During calendar year 2011, there were a total of 493 Service complaints submitted to the Army, of which 228 related to allegations of bullying or harassment. Of the overall total, 94 complainants did not receive an assisting officer, of which 88 formally confirmed that they did not require one.
Information is being sought on whether any of the six cases without an assisting officer were complaints of bullying and harassment and, if so, to establish whether an assisting officer was refused. I will write to the right hon. Gentleman when this is received.
I am now in a position to provide you with that information. I need to inform you that an error has been identified in the original answer. I stated that 94 complainants did not receive an assisting officer, of which 88 had formally confirmed that they did not require one. The correct answer is that 92 complainants did not receive an assisting officer, of which 88 had formally confirmed that they did not require one. I apologise for this.
Having identified the error, there were four rather than six cases for which information was required. Of these, only two were alleged complaints of bullying and/or harassment and in neither case was an assisting officer deliberately withheld from the complainant.

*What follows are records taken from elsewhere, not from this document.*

Properties predicted by machine learning for materials that may not exist

GaMn3C6N5(001) surface in P21/m, No. 11 by ML-r2SCAN meta-GGA => E_ads of COOH (r2SCAN) -0.4 eV
MoCuP(111) surface in F-43m, No. 216 by ML-r2SCAN meta-GGA => hydrogen adsorption energy calculated with the r²SCAN functional -0.6 eV
ZrTa63N64 in Fm-3m, (111) surface by ML-RPBE => RPBE ΔE_ads(*O) -1.4 eV
Rh2MnSi in I4/mmm, (112) surface by ML-BEEF-vdW, on RPBE's structures => ΔE_CO* (BEEF-vdW) -1.4 eV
ML estimates for possibly hypothetical materials

When B2CuTiO6 (P21/c) is calculated with ML-r2SCAN+rVV10, the shear modulus of elasticity is 78 GPa.
We ran ML-DFT-r2SCAN on Lu8Ni2AsPS4 (No. 12) and found that its shear modulus of elasticity is 57 GPa.
When Mg3AgIn (No. 221) is calculated with ML-DFT-r2SCAN, the shear modulus of elasticity is 22.4 GPa.
When LiAc4CuO8 (No. 156) is calculated with ML-DFT-r2SCAN, the shear modulus of elasticity is 52 GPa.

At the ML-r2SCAN level, the (100) surface of Ac3Ta3CuBiO14 in P21, no. 4 (from the bulk band edges) shows an ionization potential of 3.86 eV.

V9Ni6SnGe4 in R-3m by ML-r2SCAN meta-GGA (remark: without LO-TO splitting) => ω_max(Γ) 306 cm^-1
Al7Pt3 in C2/m by ML-r2SCAN meta-GGA (remark: without LO-TO splitting) => ω_max(Γ) 398 cm^-1
KAs in P212121 by ML-r2SCAN+rVV10 (remark: without LO-TO splitting) => ω_max(Γ) 216 cm^-1
NbCsO3 in P21/c by ML-r2SCAN meta-GGA (remark: without LO-TO splitting) => ω_max(Γ) 872 cm^-1
CdAg2GeS4 in I-4 by ML-r2SCANh (remark: without LO-TO splitting) => ω_max(Γ) 378 cm^-1
PdLi2Si6 in R-3m by ML-HSE06 hybrid DFT (remark: without LO-TO splitting) => ω_max(Γ) 485 cm^-1
IrPtBiO6 in P-31c by ML-r2SCAN meta-GGA (remark: without LO-TO splitting) => ω_max(Γ) 638 cm^-1
strontium sulfoapatite (Sr10P6O24S) by ML-r2SCAN meta-GGA (remark: without LO-TO splitting) => ω_max(Γ) 1120 cm^-1
PdPb2K4F12 in I41/amd by ML-r2SCAN+U (remark: without LO-TO splitting) => ω_max(Γ) 506 cm^-1
Ba3Rb42As9P7 in Pmm2 by ML-r2SCAN meta-GGA (remark: without LO-TO splitting) => ω_max(Γ) 204 cm^-1
ZnMg3Ca12P8O4 in P4/mmm by ML-r2SCAN meta-GGA (remark: without LO-TO splitting) => ω_max(Γ) 499 cm^-1
NbKO3 in Amm2 by ML-r2SCAN meta-GGA (remark: without LO-TO splitting) => ω_max(Γ) 697 cm^-1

Estimates, from a fitted model

Columns: ML-estimated mean atomic volume [Å^3]; ML-estimated formation enthalpy [eV/atom]; ML-estimated Debye temperature [K]
SnH5C2SN6Cl, 12.67 -0.04 248
NbNd₂MoBO₁₀, 12.74 -3.02 395
Rb<sub>3</sub>Y<sub>0.9</sub>Al<sub>0.1</sub>F<sub>6</sub> (rubidium yttrium aluminum fluoride), 20.3 -3.54 248
BeSi<sub>0.74</sub>Ge<sub>0.26</sub>As<sub>2</sub>, 18.91 -0.27 440
Si5AsPH8SO3, 15.24 -0.73 297
CaSrRbH<sub>4</sub> (calcium strontium rubidium hydride), 19.69 -0.52 292
intermetallic Co<sub>2</sub>MoSn<sub>4</sub>, 18.10 -0.08 294
Cs2NaV0.97Ti0.03O4, 19.58 -2.35 243
K<sub>2</sub>CdAg<sub>4</sub>S<sub>4</sub> (potassium cadmium silver sulfide), 23.0 -0.61 204
Y<sub>2</sub>TiInO<sub>6</sub> (yttrium titanium indium oxide), 12.31 -3.27 499
PrNi5ClO11, 11.24 -1.45 465
Cu<sub>2</sub>PH<sub>7</sub>PbO<sub>9</sub>, 9.67 -1.29 372
Ba(CsO)<sub>2</sub>, 27.8 -1.88 149
MnFePO (P4/nmm), 11.78 -1.18 461
C3H7SnClOF, 11.94 -0.52 215
NaLaCO<sub>4</sub>, 13.11 -2.66 396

Estimates, from a fitted model

# ML-estimated thermal conductivity [W/(m K)]; ML-estimated Debye temperature Θ_D [K]; ML-estimated highest phonon frequency [cm⁻¹]
MgCr2Se4: 3.29 266 313
K<sub>2</sub>Be<sub>2</sub>Cd<sub>3</sub>H<sub>12</sub>: 1.70 283 1837
Ba<sub>0.1005</sub>Ca<sub>3.2495</sub>Pr<sub>0.66</sub>Bi<sub>3</sub>: 0.93 191 203
KFeCoF6: 2.36 342 599
FeErTmLuSi<sub>4</sub>O<sub>14</sub>: 4.27 514 1061
Hg<sub>5</sub>Zr<sub>4</sub>S<sub>13</sub>: 1.01 199 377
S<sub>0.19</sub>Se<sub>0.81</sub>Sn: 1.10 193 229
Mg<sub>1.86</sub>Zn<sub>0.14</sub>Si: 3.86 536 312
La<sub>3</sub>Fe<sub>5</sub>O<sub>12</sub>: 4.32 460 729
Hf<sub>2</sub>Tl<sub>3</sub>Ni<sub>12</sub>AsO<sub>20</sub>: 2.95 407 712
As<sub>2</sub>Cu (space group No. 14): 9.6 296 271
YIn<sub>4</sub>Bi<sub>3</sub>S<sub>12</sub>: 0.63 235 329
RbSmZr2Ag4O8: 1.23 287 694
Ba<sub>13</sub>Li<sub>2</sub>Sb<sub>8</sub>O<sub>10</sub>: 1.01 212 560
Hg0.7Be0.3Te: 0.87 162 466
LiLu<sub>2</sub>Cl<sub>7</sub>: 1.20 194 328
Ba0.5Sr0.5F2: 3.56 314 308
Ba2SiSe4: 0.82 186 431
NaTlTe: 0.52 126 147
Ta3Tb3Sb4: 6.7 223 203
MgSiN1.96C0.04: 17.5 895 994
NaBiSeO: 0.92 213 453
Ge<sub>0.76</sub>Sn<sub>0.24</sub>O<sub>2</sub>: 26.3 660 880
Cs<sub>3</sub>LiPtO<sub>4</sub>: 0.84 181 728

ML estimates for possibly hypothetical materials (not simulated directly).

## amorphous Zr54P29Ba17 oxide
ML-r2SCAN with HSE06's shift results
remark: a learned potential made the glass; this method failed a lab check
estimated optical band gap (Tauc): 5.5 eV

## rhombohedral KNdTe2(10-14) covered by C15 ZrW2(100)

In the first of these cases the unit had regrettably omitted to ask if the complainant wanted an assisting officer—the individual was in the process of returning to the UK before discharge from the service at the time of the complaint. In the second case the individual was offered opportunities for interviews to discuss the complaint, where an assisting officer would have been offered, but the complainant did not make contact. The individual was also advised by the Service Complaints Commissioner to approach the Army's Service Complaints Wing direct, which they failed to do. That individual was, however, supported by an assisting officer in relation to a criminal offence and provided additional support by the Army Welfare Service.